This strong, handsome fish has a violet sparkle along its tail and a metallic greenish-blue that fades to silver on its flanks. Shad are hardy swimmers. Born in fresh water rivers, they make their way out to sea, where they mature, reaching weights up to eight pounds and lengths up to nearly 30 inches.
In spring, when the water begins to warm, shad by the thousands make a mad dash to their river spawning grounds.
A hundred years ago, shad was as economically important to the Mid-Atlantic as salmon was to the Pacific Northwest. But by the mid-20th Century, the Delaware was so polluted that celebrating the annual migration would have been unthinkable.
Thanks to the tireless commitment of various environmental groups, the numbers of fish furiously swimming upstream have gone from a few dozen to nearly a million. Definitely cause for celebration!
Shad, a member of the herring family, is tasty. Its Latin name, alosa sapidissima, roughly translates to “most delicious.” Being boney, shad is often eaten with the fingers. Unless it has already been filleted, I think navigating with a knife and fork is a bit less messy.
A cooked shad fillet is white and flaky, but its oily consistency draws comparisons to another regional stalwart: bluefish. Local chefs work the filets into salads, spreads and casseroles.
The greatest prize is the female fish’s roe, which comes in long, burstingly plump, membranous sacs. Some consider shad roe an acquired taste, likening it to chicken liver. It isn’t nearly that gamy. In fact, the roe has a huge fan club. It’s often wrapped with bacon and sautéed, a memorable treat.
In Lambertville, at this year’s 31st annual Shad Festival, “There will be shad wraps, shad chowder and grilled shad,” says festival coordinator Ellen Pineno, “But if you are not a fish lover, the food court has everything from hamburgers to fried calamari.”

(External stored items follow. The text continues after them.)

Crystal  Symmetry  Case  Method  Remark  Result
fluorite-type CeO2(111)/RuAl(110) interface  -  -  ML-r2SCAN+rVV10 with HSE06 band edges  -  barrier height ΦBn 0.76 eV
glassy Zn-Ni-Cu-W (35 at.% Ni, 10 at.% Cu and 9 at.% W, balance Zn)  -  -  ML-r2SCAN meta-GGA  a learned potential made the glass  E_form 0.02 eV per atom
GeO2(100) (rutile type)/Tl(0001) interface  -  -  ML-r2SCAN+rVV10  this method failed a lab check  work of interfacial separation per unit area 0.54 J m-2
FrSbCl6  C2/c  -  ML-HSE06 hybrid DFT  -  estimated VBM–CBM gap 3.31 eV
Cs3HSe2O8  C2/m  (301) surface plane  ML-r2SCAN meta-GGA  -  valence band maximum below the vacuum level 6.32 eV
hafnium titanium yttrium oxide glass (Hf0.52Ti0.3Y0.18O1.91)  -  -  ML-r2SCAN with HSE06's shift  a learned potential made the glass; this method failed a lab check  estimated Tauc bandgap Eg 4.36 eV
GeO2(10-10) [P3121] contacted by MoB(001) [I41/amd]  -  -  ML-r2SCAN+rVV10 with HSE06 band edges  this method failed a lab check  barrier height ΦBn 1.48 eV
Bi3Sn3Ag2Y2Ca  Cmmm  -  ML-r2SCAN meta-GGA  -  rigidity modulus 26.7 GPa
largely disordered Al3Ba on a-HfO2  -  -  ML-r2SCAN meta-GGA  a learned potential made the glass  unrelaxed work of adhesion 2.01 J m-2
SrPd3Bi2  C2/m  (100) surface  ML-r2SCAN meta-GGA  -  H adsorption energy (r2SCAN) -0.13 eV
ZnO(0001) with a Ti4P3 overlayer  -  -  ML-r2SCAN with HSE06 band edges  this method failed a lab check  barrier height ΦBn -0.80 eV
TaScSrO5  C2/c  -  ML-HSE06 hybrid DFT  -  estimated VBM–CBM gap 5.25 eV
ZrMg6O8  Fm-3m  -  ML-r2SCAN meta-GGA  -  low-frequency dielectric constant 11.7
Sr4TiAu  Cm  (001) surface  an ML model of the study of adsorption in HSE06+D4 (starting from r2SCAN's structures)  -  ΔE_ads(CO) at the HSE06-D4 level -1.61 eV
SrGeO3/Ag0.5K0.5TaO3 heterojunction on a (001) Sr0.5Pb0.5HfO3 substrate  -  -  an ML model of a dielectric-dependent hybrid+SOC  this method failed a lab check  hole barrier from the first layer into the second layer 0.17 eV
Ta2O5(100) [C2/c] contacted by CoSi2(110) [Fm-3m]  -  -  ML-r2SCAN+rVV10 with HSE06 band edges  this method failed a lab check  barrier height ΦBn 0.66 eV
Pb4CdLu4Se8S3  Imm2  -  ML-r2SCAN+rVV10  -  heat of formation -1.42 eV per atom
In0.0625Al0.9375As0.75Sb0.25/In0.5Al0.5As0.75Sb0.25 heterojunction on a (001) InP substrate  -  -  ML-HSE06+SOC  this method failed a lab check  electron barrier from the first layer into the second layer -0.21 eV
Zr5Sb4  P63/mcm  (10-10) surface plane  an ML model of the study of adsorption in HSE06 (starting from r2SCAN's structures)  -  COOH adsorption energy (HSE06) -2.48 eV
InP0.375As0.625/Al0.0625In0.9375As0.625Sb0.375 heterojunction on a (001) InP substrate  -  -  ML-HSE06+SOC  this method failed a lab check  hole barrier from the first layer into the second layer -0.64 eV
CaFe2O4-type La2BaO4  -  (001) surface plane  ML-r2SCAN+rVV10  -  valence band maximum below the vacuum level 4.72 eV
Se-Si-Sn glass (22 at.% Si and 17 at.% Sn, balance Se)  -  -  ML-r2SCAN+rVV10  a learned potential made the glass  E_form -0.38 eV per atom
HfLiSbS4  Imma  -  ML-HSE06 hybrid DFT  -  estimated VBM–CBM gap 1.25 eV
Ga2AsSb(110) with a HfIr3 overlayer  -  -  ML-r2SCAN with HSE06 band edges  this method failed a lab check  barrier height ΦBn 0.13 eV
Zn3AgRh2Zr3  P-62m  -  ML-r2SCAN meta-GGA  -  plasma frequency 3.50 eV
BiAgO2  Pc  -  ML-r2SCAN meta-GGA  without LO-TO splitting  ω_max(Γ) 566 1/cm
Ca5Bi3F  I4/mcm  V on Ca's site  ML-r2SCAN+rVV10 with HSE06 band edges  further charges may be stable  (+/0) charge transition level above the VBM 0.01 eV
Pm-3m SrTl(100) on Pm-3m Na3OCl(100)  -  -  ML-r2SCAN+rVV10 with HSE06 band edges  this method failed a lab check  barrier height ΦBn 0.54 eV
Rb4FeNiI9  C2/m  -  ML-r2SCAN+U+rVV10  -  effective mass (holes) 1.40 m₀
monolayer phosphorene on As(01-12)  -  -  ML-r2SCAN+rVV10  -  rigid work of separation 0.39 J m-2
VS  P63/mmc  -  ML-r2SCAN meta-GGA  -  heat of formation -1.32 eV per atom
WZr on amorphous ZrO2 with 4.5 O/nm² between them  -  -  ML-r2SCAN meta-GGA  a learned potential made the glass; this method failed a lab check  gate electrode EWF 3.70 eV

She also recommends visiting the demonstrations of both colonial and Lenape Indian preparations of the fish. For a complete list of participating vendors, artists, entertainers, restaurants and more, see lambertville.org.
The festival takes place Saturday and Sunday April 28th and 29th, from 12:30 to 5:30 PM. Weather and river conditions permitting, there will be steamboat rides. Other festivities include live music, arts, crafts, games, an historic walking tour, and of course, much eating of the coveted fish, available only once a year.
SUZANNE ZIMMER LOWERY is a food writer, pastry chef and culinary instructor at a number of New Jersey cooking schools. Find out more about her at suzannelowery.com.
EDITOR’S NOTE: John McPhee, Princeton’s unsurpassed chronicler of the natural, artisanal, sporting and scientific/industrial worlds, happens to be an avid shad fisherman. He wrote an entire book about shad, called The Founding Fish. Like all of McPhee, it is fact-filled, fascinating, surprising and hard to put down. Goes well with bacon-wrapped shad roe.